**WORK INSTRUCTIONS:**
According to the supplied text on oil prices and production, what two-month high did oil prices briefly reach on Friday?

**SUPPLIED TEXT:**
··········
1. Prices and Production
Oil prices spent the week in the vicinity of $82 a barrel. On Friday prices rose briefly to a two-month high of $83.16, then fell back on concerns about US economic growth. For the past six months, the oil markets have cycled between optimism and pessimism about the prospects for an imminent economic rebound. Increasing demand for oil in Asia continues to be the key prop under oil prices. The IEA reported that preliminary data shows apparent Chinese demand in January increasing by 28 percent year over year – albeit from a relatively low base. February data from China shows oil imports increasing to 4.8 million b/d from 4.0 million in January.
The weekly stocks report showed total US commercial petroleum inventories dropping by some 5 million barrels last week as there were large, unexpected draw downs of gasoline and distillate stocks. US gasoline demand remains steady at about 8.8 million b/d; prices increased by 5 cents per gallon last week and the national average is now $2.79 a gallon – nearly 90 cents a gallon more than at this time last year.
··········
**GIVEN ENTRIES:**
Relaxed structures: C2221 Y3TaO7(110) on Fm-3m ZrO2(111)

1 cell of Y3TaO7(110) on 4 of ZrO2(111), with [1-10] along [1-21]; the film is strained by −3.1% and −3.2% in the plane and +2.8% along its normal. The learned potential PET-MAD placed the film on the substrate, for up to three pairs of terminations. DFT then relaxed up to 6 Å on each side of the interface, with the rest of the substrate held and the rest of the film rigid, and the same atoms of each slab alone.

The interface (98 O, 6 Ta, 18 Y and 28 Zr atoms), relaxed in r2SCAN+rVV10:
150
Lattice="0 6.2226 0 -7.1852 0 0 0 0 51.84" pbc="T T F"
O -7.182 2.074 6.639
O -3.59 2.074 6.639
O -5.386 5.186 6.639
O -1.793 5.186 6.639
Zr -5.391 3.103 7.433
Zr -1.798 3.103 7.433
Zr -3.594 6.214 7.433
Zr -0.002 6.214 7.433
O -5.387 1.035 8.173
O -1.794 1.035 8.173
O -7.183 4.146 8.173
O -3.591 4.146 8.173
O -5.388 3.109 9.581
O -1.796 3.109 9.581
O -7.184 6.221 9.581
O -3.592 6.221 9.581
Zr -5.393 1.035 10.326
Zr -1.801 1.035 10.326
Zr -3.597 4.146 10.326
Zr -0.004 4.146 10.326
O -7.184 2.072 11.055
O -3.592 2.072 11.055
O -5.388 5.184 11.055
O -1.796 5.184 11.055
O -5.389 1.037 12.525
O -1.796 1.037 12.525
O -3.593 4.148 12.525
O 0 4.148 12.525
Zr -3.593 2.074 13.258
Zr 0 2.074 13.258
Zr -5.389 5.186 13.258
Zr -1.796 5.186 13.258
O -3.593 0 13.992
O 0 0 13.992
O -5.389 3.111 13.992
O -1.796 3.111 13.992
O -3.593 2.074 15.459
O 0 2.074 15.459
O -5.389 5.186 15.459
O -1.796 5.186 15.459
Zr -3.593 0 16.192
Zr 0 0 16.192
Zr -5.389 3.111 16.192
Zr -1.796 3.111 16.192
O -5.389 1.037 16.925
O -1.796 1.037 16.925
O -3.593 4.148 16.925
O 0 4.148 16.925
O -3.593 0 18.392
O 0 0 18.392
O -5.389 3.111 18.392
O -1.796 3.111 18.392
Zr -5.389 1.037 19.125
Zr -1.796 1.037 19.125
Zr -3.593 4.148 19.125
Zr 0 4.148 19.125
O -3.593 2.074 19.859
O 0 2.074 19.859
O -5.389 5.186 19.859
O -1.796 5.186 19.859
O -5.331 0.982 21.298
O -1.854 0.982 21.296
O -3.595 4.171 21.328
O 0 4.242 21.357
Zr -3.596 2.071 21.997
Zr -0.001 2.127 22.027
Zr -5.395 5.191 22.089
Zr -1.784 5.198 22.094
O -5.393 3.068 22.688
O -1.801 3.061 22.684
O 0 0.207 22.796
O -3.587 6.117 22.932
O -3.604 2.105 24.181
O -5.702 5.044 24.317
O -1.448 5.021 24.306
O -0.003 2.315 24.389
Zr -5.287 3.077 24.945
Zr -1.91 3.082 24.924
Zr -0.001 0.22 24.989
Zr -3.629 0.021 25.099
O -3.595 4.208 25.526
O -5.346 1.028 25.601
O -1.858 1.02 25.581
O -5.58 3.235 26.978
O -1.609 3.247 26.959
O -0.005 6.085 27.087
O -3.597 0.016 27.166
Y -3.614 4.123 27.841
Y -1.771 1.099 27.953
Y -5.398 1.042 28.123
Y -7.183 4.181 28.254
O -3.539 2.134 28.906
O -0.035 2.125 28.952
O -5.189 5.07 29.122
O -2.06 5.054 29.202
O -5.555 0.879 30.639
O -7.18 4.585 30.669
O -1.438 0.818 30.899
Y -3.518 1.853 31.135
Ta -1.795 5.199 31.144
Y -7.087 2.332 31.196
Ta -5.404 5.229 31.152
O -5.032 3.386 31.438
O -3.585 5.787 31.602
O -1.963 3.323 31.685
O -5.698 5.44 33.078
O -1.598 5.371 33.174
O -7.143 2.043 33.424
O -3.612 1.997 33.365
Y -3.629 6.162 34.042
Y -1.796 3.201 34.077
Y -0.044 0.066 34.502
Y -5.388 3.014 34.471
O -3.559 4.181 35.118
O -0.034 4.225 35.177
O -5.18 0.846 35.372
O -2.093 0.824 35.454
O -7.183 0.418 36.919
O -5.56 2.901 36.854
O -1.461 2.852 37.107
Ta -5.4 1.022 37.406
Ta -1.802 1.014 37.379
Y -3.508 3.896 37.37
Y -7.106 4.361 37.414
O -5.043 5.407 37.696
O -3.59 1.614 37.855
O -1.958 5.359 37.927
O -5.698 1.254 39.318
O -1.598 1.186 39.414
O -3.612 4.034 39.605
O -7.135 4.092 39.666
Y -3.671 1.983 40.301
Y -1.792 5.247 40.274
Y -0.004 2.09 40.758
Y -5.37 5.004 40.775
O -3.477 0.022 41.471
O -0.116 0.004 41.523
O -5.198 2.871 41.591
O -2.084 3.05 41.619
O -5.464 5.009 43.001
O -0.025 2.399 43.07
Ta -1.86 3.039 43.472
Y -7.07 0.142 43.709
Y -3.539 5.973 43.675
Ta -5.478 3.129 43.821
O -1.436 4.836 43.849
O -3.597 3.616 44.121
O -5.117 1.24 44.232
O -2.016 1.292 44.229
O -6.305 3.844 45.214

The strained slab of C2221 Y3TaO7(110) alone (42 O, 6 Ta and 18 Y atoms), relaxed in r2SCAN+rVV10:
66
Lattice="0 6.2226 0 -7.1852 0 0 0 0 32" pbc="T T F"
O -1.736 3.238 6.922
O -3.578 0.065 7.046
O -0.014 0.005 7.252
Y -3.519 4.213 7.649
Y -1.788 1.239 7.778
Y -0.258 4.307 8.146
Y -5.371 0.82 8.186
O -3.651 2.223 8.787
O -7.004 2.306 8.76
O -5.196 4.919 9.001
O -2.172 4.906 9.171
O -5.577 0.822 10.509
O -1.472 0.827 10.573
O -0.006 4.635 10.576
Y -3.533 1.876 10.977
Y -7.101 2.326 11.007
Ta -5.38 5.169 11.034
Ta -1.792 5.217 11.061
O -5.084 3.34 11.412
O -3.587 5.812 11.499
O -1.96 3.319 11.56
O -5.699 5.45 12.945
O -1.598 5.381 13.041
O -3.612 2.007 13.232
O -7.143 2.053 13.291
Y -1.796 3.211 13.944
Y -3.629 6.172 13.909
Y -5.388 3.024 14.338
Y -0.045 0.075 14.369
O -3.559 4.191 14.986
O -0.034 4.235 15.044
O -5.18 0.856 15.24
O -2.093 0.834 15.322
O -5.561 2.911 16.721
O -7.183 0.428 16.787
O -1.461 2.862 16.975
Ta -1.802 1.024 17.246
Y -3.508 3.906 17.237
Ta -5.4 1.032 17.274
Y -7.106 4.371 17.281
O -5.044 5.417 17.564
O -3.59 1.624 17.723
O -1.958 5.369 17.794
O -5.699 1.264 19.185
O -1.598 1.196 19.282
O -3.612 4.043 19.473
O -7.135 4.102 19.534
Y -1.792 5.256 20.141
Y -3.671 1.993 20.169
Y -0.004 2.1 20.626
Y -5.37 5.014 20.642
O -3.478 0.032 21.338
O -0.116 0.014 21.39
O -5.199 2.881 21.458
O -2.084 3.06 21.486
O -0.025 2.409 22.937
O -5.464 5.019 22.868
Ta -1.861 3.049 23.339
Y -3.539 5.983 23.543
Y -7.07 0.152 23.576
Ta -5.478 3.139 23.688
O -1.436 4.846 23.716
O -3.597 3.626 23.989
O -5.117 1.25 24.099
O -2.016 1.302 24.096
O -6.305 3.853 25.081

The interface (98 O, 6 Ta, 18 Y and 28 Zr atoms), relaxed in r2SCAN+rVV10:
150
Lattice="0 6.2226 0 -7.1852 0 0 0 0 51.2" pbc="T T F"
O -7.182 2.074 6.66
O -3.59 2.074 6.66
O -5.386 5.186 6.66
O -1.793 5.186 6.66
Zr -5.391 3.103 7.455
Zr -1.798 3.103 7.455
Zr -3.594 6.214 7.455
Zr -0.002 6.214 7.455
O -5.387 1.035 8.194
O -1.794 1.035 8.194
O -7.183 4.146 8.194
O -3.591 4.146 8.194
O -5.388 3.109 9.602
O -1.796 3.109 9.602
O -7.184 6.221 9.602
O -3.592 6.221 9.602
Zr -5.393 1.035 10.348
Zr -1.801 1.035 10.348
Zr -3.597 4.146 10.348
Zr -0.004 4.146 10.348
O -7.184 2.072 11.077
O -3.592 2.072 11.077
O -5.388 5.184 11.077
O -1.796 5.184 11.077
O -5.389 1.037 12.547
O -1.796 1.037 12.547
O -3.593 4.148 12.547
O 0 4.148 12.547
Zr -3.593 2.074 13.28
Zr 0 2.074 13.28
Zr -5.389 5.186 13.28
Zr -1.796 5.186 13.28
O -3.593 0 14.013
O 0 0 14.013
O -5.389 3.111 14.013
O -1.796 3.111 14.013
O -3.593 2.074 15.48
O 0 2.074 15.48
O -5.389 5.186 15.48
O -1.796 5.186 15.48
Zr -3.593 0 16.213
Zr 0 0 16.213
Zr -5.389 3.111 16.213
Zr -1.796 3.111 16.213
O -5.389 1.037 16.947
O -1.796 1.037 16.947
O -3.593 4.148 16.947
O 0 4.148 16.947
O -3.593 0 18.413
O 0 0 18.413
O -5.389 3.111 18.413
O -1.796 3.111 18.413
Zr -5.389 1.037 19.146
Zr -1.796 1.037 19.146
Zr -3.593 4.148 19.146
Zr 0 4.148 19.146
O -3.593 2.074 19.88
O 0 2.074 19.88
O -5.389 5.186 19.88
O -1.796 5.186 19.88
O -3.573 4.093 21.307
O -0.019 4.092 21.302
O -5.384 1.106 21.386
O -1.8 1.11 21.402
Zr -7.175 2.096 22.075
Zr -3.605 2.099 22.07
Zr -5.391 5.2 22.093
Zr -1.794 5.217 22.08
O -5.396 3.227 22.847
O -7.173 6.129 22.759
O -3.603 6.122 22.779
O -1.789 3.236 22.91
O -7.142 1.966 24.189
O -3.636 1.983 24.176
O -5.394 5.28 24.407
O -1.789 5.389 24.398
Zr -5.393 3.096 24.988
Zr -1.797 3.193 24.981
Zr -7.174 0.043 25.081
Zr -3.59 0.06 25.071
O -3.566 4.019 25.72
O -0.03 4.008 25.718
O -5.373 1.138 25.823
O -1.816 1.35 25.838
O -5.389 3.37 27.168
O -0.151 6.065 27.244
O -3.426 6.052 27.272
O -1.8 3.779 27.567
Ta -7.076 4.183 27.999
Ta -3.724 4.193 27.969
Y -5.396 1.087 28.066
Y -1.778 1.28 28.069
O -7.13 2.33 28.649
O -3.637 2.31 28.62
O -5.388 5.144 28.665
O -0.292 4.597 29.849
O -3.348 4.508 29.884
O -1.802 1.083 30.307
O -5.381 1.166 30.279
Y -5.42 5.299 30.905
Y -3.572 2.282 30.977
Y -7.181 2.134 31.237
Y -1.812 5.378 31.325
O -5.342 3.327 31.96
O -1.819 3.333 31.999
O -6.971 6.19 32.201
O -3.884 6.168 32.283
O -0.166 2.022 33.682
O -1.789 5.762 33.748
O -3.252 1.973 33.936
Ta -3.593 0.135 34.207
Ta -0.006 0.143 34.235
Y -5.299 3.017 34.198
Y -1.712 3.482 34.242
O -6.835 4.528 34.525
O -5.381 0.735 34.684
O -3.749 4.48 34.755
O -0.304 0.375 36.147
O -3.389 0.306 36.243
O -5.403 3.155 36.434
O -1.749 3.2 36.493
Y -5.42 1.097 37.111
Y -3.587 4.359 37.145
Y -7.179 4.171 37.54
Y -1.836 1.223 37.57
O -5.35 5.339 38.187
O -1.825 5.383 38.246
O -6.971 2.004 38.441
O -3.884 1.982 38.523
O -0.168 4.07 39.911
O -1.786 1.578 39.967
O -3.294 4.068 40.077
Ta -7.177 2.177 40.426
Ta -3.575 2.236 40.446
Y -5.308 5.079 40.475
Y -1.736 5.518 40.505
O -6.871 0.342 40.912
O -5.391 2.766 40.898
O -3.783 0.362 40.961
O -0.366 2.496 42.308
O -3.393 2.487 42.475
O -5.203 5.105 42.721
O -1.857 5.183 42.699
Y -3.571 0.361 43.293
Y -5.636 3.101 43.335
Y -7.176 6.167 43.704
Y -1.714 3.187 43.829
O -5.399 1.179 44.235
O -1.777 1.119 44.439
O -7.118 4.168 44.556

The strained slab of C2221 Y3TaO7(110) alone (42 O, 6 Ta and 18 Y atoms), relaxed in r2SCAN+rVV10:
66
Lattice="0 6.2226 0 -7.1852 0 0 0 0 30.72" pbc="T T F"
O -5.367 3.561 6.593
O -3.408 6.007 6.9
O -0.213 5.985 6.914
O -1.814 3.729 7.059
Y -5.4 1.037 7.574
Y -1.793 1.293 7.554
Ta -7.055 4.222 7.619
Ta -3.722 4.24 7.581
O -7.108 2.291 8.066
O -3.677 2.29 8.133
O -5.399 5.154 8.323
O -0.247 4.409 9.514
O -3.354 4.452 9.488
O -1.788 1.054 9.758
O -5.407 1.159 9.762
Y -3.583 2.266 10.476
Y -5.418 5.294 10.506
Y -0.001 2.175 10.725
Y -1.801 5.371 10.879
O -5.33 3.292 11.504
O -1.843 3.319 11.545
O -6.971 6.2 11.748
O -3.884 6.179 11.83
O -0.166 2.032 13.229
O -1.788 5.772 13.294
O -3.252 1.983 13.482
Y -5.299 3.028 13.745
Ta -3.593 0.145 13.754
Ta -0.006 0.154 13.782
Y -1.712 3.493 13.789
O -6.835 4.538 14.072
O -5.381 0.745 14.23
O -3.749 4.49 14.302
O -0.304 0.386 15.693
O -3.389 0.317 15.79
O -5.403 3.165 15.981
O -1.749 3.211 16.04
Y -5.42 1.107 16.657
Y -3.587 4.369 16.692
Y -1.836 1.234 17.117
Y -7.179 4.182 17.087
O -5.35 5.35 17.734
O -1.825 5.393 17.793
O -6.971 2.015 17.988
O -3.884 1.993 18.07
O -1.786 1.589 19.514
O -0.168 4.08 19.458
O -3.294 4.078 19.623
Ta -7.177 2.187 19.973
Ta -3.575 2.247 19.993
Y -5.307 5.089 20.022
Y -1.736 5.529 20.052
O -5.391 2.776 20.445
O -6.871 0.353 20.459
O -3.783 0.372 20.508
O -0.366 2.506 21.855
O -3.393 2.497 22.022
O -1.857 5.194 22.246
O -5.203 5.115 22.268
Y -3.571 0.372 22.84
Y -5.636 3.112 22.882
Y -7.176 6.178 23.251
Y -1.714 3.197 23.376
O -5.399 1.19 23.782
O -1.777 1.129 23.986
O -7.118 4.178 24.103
··········
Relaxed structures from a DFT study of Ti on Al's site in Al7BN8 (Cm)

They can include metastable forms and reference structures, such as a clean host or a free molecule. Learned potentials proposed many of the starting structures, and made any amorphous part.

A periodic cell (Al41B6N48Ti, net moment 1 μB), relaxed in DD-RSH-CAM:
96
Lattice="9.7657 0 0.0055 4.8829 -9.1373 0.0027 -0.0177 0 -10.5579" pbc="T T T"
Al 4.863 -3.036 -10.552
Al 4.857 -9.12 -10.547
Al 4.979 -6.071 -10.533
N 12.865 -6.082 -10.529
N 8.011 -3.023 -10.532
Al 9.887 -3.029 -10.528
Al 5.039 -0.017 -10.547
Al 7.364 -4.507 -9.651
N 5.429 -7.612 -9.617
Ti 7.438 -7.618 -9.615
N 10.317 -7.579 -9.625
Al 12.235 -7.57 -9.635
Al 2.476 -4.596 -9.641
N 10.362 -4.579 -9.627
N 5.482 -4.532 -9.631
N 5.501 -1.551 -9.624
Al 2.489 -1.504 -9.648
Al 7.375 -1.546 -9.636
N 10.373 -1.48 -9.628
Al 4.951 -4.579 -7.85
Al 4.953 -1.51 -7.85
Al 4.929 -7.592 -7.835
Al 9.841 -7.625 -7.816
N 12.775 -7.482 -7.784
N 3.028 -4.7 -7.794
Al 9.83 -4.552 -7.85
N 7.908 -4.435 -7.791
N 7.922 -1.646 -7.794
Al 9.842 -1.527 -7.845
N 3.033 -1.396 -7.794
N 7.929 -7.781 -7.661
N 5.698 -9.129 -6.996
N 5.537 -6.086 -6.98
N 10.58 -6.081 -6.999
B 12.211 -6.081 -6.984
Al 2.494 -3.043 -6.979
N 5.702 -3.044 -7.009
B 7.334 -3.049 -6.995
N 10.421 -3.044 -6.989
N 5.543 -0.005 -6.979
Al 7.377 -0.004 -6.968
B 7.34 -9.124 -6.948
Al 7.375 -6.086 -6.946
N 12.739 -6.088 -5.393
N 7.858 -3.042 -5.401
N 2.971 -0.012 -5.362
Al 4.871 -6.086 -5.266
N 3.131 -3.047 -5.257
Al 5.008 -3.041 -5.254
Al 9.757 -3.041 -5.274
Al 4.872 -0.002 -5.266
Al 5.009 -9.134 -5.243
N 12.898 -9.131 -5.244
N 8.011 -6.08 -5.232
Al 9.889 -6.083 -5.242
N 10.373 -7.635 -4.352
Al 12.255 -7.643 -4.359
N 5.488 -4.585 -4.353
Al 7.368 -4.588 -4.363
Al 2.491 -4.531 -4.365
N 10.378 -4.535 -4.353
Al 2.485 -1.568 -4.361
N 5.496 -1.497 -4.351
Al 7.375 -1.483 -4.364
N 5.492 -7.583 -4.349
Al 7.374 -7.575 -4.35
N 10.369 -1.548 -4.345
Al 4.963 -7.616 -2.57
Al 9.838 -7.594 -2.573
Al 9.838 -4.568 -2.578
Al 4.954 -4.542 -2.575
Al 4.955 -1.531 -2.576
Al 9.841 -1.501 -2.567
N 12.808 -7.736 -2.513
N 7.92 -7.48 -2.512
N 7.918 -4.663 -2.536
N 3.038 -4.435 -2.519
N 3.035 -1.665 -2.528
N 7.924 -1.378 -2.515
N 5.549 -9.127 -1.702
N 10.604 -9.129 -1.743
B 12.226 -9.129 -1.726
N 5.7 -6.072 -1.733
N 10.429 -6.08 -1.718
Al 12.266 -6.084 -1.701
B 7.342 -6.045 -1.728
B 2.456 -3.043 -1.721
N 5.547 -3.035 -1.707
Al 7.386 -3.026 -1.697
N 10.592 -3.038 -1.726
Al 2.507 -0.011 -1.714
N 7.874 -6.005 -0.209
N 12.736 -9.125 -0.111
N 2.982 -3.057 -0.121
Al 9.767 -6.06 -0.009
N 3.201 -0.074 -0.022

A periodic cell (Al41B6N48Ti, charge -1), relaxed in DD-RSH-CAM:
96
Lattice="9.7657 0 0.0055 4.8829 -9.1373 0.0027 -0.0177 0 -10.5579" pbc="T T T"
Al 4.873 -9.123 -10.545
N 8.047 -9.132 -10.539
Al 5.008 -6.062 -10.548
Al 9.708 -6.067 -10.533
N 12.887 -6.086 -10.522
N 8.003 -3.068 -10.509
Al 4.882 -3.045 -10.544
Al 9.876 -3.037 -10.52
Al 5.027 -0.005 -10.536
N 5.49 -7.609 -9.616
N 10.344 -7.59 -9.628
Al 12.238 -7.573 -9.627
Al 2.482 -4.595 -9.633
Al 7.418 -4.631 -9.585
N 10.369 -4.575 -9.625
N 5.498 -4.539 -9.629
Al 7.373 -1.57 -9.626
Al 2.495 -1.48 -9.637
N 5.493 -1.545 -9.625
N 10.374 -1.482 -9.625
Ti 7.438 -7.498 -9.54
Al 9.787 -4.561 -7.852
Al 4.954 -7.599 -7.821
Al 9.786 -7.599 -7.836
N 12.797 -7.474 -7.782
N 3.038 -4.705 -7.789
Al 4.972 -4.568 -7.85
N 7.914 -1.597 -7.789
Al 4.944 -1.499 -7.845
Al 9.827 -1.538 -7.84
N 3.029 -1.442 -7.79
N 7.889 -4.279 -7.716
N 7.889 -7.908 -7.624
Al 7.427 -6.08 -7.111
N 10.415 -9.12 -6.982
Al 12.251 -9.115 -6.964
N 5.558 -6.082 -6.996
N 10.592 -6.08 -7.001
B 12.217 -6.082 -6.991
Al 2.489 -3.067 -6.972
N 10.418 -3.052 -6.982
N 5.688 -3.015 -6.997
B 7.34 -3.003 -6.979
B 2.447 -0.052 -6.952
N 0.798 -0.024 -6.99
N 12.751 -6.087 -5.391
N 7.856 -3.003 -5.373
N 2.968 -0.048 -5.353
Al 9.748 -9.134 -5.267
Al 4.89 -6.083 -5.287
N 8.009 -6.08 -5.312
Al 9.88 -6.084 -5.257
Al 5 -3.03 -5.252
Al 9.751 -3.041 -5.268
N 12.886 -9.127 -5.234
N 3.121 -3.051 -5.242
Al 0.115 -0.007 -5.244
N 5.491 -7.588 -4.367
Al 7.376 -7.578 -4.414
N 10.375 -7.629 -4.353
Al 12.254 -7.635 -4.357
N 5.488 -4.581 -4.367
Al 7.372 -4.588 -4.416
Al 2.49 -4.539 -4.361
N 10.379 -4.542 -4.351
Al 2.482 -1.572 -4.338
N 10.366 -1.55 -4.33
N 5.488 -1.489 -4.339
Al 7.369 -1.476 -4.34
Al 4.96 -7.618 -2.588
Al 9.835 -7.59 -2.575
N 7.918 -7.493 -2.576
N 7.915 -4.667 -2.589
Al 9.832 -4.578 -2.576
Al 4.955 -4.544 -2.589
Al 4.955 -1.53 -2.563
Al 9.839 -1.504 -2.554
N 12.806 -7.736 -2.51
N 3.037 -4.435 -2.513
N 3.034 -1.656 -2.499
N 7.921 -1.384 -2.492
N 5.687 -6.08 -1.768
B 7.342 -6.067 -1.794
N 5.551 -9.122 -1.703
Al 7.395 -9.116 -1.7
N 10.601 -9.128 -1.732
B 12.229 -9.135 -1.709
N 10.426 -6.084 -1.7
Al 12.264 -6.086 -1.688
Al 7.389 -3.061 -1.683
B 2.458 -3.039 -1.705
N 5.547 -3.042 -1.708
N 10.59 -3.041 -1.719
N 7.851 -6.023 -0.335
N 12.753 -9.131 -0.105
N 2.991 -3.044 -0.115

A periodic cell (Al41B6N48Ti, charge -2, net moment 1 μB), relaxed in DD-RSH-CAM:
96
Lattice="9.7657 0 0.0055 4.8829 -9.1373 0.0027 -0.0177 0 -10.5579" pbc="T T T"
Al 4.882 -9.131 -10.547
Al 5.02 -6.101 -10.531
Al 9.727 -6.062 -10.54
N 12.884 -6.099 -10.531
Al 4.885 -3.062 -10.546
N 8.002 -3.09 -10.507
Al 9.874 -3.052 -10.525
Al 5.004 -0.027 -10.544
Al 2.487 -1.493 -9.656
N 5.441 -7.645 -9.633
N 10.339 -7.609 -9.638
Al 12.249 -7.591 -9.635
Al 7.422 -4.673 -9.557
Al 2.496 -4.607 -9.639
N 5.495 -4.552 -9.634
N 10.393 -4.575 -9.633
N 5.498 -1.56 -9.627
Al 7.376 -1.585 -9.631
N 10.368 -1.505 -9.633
··········
**RESULT:**
$83.16 a barrel.